## Exercise objective:
Using the text about the iPhone app and Eircom networks, answer these short questions.
1. Which word led Apple to reject an app from its App Store?
2. How many digits are in the number contained in the SSID on older Eircom routers?
3. Which newspaper got in touch with the author of the app, David Heffernan?

## Text under study:
○ ○ ○ ○ ○
It’s strange to see that in the same week Apple has rejected an app from its App Store for containing the word “iPhone” (it was a book about the iPhone, for the curious) and approved an app for the iPhone and iPod Touch that allows users to engage in the entire dubious cracking of Eircom networks. It’s worth pointing out at this point that this has only been made possible because of the manner in which Eircom routers’ default security settings work.

Essentially, the SSID on older Eircom routers contains an eight digit number, mine is “Eircom 3333 4763,” the problem is that that unique identifier is also used to generate the WEP key that secures those routers. All this means is that there’s long been applications and web pages around that will allow you to plug in an Eircom SSID and get a list of possible WEP keys.

Essentially, that’s all the iPhone/iPod Touch app does (and we imagine iPod Touch users will get a lot more use out of it). Perhaps the most interesting facet of the whole story is that the Irish Times managed to get in touch with the author of the app itself, David Heffernan, who fairly openly admitted that he was surprised that Apple had approved it for sale on the app store without any fuss.
○ ○ ○ ○ ○
## Extracted material:
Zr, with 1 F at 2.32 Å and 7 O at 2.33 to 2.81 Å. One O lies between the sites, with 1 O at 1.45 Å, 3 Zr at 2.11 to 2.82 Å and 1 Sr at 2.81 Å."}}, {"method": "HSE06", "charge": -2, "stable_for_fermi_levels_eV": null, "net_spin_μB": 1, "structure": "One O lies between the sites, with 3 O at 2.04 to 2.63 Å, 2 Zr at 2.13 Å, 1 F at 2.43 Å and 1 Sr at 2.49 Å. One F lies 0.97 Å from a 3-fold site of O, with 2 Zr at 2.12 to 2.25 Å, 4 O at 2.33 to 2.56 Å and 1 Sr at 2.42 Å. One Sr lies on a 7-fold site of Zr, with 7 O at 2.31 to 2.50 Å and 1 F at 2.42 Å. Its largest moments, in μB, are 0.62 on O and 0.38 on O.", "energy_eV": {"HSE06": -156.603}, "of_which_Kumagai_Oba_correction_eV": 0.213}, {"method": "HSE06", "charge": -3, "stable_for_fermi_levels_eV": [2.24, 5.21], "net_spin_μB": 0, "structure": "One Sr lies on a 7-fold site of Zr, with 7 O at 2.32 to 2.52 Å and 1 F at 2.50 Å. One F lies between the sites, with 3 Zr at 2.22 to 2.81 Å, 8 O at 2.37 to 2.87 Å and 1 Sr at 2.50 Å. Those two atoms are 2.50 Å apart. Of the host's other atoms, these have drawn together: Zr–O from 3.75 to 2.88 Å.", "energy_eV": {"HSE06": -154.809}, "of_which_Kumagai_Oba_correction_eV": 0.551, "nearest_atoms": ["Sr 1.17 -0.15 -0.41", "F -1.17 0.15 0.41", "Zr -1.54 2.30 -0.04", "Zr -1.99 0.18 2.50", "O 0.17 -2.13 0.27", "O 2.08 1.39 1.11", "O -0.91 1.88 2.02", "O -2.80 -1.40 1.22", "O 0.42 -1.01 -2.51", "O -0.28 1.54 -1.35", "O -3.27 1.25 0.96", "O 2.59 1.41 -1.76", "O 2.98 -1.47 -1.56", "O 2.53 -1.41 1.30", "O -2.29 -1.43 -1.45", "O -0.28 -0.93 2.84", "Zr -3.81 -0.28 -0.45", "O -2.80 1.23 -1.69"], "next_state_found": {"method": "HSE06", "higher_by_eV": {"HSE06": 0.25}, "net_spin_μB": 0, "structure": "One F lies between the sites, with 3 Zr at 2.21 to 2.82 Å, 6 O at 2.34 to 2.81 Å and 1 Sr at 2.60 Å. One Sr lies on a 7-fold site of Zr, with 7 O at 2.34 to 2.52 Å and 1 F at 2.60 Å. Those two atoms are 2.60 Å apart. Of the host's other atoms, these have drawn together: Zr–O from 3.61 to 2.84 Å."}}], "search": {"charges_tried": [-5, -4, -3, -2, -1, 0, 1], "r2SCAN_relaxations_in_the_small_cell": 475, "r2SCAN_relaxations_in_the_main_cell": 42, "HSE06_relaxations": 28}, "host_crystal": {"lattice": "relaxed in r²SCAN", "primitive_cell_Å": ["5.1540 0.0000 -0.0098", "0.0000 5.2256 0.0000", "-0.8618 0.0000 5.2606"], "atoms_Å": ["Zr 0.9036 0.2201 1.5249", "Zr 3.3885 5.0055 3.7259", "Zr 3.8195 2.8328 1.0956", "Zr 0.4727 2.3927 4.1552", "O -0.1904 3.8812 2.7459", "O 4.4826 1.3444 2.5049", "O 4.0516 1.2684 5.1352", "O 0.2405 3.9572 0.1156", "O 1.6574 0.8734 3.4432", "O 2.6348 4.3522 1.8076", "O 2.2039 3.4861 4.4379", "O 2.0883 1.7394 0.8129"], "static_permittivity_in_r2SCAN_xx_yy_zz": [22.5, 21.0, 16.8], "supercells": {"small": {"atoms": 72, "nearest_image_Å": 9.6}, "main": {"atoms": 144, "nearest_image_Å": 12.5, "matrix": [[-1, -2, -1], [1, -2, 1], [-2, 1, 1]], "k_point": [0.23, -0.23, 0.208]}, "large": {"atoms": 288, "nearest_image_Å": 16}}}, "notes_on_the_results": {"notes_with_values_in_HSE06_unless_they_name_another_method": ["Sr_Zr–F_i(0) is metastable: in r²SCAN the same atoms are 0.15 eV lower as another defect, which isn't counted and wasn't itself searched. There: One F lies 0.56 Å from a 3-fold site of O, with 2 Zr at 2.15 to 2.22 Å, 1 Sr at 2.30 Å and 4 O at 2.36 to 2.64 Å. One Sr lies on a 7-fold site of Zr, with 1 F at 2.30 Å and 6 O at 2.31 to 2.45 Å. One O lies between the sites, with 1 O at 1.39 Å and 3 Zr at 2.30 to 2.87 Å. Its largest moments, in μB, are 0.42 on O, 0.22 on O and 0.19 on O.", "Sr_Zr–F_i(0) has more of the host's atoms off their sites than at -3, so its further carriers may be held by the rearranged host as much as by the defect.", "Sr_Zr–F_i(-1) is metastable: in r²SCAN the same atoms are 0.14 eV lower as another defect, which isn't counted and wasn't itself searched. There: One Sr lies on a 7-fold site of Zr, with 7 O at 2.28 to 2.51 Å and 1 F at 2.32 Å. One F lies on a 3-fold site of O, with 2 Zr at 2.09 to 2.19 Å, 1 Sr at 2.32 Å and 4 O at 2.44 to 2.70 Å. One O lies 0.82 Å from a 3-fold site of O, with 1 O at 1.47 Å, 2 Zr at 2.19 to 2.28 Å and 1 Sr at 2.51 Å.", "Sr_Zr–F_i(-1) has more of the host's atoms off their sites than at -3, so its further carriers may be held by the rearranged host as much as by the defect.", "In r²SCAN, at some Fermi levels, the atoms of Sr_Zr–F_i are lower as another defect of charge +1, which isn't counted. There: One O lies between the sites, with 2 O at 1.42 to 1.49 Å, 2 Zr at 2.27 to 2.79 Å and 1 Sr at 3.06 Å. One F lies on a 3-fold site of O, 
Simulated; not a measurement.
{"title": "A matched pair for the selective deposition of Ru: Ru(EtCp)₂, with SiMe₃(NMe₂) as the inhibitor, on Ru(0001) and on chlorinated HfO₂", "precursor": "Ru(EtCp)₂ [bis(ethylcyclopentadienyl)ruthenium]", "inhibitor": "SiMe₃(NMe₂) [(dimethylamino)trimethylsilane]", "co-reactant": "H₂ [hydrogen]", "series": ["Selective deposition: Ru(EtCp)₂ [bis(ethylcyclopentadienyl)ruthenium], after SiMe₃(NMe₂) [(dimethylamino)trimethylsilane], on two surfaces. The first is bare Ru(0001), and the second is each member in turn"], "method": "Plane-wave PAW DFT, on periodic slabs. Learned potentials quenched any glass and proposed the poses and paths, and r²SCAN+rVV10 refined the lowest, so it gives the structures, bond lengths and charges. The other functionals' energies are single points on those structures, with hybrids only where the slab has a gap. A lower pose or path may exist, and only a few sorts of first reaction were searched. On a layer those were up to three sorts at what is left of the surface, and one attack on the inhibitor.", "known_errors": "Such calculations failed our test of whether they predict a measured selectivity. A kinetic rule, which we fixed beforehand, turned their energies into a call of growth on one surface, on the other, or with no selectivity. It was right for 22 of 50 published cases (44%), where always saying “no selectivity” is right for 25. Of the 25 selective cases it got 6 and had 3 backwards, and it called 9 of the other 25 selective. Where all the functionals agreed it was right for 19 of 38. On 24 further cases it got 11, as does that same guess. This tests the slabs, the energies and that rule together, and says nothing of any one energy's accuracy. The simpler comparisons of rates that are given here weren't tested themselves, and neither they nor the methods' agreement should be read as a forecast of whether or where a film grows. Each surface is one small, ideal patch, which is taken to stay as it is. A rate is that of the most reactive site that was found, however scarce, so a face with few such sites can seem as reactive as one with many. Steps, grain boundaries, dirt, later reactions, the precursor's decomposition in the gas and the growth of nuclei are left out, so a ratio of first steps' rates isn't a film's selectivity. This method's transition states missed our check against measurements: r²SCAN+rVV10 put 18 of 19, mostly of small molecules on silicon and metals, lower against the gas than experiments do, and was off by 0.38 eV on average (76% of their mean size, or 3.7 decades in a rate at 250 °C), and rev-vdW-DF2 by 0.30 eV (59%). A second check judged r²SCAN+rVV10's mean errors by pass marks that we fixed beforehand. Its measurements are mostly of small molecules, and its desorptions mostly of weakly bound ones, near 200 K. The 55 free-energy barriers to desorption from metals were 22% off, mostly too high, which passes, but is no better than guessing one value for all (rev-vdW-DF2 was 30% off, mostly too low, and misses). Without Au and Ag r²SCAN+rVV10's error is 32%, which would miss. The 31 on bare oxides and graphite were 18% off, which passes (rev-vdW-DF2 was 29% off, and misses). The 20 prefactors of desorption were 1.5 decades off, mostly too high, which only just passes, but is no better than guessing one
○ ○ ○ ○ ○
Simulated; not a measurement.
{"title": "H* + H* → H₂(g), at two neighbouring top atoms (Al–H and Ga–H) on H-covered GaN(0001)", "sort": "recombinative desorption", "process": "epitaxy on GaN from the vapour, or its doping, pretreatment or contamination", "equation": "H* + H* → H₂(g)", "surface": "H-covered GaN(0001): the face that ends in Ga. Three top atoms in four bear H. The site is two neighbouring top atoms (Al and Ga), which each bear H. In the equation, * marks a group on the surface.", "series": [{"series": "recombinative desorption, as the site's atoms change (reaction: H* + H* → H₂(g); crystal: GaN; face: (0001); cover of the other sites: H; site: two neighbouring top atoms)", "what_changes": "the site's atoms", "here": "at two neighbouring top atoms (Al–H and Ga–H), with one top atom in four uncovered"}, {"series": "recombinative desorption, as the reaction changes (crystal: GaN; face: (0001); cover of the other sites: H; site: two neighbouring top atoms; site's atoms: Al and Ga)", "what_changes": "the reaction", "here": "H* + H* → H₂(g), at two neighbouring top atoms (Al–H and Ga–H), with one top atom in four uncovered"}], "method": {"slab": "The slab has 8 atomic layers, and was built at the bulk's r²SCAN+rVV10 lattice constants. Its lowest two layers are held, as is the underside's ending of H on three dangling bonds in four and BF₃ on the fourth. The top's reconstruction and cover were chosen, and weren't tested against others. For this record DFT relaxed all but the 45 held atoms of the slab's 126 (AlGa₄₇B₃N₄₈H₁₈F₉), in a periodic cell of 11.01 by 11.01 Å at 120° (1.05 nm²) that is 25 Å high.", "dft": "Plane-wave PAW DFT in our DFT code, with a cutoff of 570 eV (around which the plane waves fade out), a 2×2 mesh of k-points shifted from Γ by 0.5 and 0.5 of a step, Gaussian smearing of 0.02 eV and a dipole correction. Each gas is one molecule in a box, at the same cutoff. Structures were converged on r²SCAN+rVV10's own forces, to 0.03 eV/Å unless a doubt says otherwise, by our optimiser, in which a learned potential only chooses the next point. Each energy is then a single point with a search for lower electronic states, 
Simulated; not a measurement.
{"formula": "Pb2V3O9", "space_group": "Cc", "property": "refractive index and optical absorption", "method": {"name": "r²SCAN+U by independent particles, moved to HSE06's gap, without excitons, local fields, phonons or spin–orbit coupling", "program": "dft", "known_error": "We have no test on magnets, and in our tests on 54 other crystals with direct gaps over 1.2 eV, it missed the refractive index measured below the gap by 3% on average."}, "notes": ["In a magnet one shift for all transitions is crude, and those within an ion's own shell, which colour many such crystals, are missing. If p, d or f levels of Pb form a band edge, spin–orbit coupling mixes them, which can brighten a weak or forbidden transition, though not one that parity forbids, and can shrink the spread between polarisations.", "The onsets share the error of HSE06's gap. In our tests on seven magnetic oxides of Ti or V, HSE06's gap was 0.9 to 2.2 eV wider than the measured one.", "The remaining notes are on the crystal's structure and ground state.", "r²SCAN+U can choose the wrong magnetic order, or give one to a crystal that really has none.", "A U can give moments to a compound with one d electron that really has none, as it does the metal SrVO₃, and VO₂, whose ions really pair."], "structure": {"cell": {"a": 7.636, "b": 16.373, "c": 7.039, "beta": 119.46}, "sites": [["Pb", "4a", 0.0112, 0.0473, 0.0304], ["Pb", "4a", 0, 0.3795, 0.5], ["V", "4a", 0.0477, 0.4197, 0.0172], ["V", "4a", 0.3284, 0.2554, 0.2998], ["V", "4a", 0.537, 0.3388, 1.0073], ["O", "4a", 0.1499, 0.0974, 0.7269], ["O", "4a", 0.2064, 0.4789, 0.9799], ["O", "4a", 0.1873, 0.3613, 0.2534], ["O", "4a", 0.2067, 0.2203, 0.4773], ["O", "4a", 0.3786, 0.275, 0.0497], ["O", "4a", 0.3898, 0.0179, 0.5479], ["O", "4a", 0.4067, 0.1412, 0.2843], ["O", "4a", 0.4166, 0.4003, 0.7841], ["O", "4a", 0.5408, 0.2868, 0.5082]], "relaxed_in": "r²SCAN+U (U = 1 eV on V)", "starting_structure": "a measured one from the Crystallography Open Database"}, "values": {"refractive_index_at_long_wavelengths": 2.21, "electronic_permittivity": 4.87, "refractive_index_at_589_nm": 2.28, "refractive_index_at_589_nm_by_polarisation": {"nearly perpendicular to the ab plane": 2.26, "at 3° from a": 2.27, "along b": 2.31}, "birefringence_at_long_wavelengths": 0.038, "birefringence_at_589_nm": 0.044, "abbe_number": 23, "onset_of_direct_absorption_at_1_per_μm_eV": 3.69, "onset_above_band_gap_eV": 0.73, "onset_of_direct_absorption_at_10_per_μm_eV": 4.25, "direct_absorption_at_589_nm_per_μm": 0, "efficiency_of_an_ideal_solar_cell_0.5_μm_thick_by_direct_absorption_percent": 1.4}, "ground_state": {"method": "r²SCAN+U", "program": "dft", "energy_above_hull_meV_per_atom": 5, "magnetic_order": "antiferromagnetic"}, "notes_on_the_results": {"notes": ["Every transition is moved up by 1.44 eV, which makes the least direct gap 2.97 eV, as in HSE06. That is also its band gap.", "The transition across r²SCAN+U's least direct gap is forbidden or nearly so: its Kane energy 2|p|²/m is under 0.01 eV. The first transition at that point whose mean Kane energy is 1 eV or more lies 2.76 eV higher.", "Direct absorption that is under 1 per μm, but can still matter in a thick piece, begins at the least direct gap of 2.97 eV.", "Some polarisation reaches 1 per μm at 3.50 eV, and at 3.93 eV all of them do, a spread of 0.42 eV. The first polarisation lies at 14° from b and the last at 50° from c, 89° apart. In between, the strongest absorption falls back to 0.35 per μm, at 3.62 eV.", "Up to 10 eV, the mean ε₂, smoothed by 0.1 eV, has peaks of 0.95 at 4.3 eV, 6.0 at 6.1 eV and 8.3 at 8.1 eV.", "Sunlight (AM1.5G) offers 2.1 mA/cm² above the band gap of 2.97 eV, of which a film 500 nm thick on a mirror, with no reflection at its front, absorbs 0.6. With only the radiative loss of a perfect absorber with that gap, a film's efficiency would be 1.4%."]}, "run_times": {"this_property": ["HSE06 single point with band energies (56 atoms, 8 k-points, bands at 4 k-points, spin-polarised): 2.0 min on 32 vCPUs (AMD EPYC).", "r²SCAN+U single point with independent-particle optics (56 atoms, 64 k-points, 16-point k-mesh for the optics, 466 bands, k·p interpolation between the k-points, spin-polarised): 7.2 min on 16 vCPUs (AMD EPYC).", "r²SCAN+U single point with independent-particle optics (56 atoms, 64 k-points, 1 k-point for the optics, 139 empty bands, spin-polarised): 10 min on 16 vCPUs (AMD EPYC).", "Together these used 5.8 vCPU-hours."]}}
○ ○ ○ ○ ○
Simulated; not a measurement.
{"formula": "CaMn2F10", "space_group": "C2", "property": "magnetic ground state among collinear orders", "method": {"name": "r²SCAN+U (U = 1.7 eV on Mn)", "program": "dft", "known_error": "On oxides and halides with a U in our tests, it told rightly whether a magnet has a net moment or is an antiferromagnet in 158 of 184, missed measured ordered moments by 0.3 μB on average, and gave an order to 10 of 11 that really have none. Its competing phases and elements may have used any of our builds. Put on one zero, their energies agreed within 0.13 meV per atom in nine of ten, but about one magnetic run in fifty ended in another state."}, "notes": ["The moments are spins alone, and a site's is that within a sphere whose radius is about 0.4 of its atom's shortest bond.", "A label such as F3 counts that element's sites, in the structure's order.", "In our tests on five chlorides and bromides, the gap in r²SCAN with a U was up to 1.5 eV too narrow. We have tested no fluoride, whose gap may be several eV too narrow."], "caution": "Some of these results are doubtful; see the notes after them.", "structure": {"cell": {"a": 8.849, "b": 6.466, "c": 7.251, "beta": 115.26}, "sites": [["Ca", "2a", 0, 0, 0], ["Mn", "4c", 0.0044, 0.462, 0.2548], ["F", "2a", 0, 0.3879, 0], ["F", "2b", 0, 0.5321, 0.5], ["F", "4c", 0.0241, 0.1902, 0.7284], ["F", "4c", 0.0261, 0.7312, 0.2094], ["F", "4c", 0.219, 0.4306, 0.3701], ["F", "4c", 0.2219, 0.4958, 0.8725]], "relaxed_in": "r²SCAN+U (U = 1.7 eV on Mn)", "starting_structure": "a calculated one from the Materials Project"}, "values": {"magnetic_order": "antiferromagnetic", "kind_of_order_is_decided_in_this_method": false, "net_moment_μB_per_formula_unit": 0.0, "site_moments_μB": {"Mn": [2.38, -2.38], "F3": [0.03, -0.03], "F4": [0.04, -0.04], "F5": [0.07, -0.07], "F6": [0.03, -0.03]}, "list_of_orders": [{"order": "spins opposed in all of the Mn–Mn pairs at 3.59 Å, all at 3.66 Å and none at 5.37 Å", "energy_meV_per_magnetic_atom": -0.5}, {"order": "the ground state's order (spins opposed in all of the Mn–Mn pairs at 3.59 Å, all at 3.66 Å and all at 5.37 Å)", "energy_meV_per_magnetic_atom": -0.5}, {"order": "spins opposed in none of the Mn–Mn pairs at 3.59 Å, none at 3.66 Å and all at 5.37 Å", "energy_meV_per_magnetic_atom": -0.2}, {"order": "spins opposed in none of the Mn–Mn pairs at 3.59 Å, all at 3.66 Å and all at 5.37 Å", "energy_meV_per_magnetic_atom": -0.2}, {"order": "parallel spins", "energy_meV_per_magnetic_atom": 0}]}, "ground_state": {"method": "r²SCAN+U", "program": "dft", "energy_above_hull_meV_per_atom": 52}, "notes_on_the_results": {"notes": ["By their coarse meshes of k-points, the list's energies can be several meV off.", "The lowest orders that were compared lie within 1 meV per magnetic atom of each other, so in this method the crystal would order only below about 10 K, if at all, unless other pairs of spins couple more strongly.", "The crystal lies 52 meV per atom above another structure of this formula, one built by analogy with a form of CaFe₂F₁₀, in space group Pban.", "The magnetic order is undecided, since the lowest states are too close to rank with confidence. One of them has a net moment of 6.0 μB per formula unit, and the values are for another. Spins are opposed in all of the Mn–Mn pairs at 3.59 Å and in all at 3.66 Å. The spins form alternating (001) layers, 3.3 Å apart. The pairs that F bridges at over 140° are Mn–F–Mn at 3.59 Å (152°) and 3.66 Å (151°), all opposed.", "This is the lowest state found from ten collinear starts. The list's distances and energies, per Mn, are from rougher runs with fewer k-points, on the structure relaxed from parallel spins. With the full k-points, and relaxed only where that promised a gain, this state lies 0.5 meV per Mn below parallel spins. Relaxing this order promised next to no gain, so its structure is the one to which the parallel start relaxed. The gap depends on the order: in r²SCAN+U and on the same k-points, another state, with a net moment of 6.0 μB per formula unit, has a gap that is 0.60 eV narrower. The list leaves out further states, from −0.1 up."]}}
○ ○ ○ ○ ○
## Exercise answer:
1. "iPhone"
2. Eight
3. The Irish Times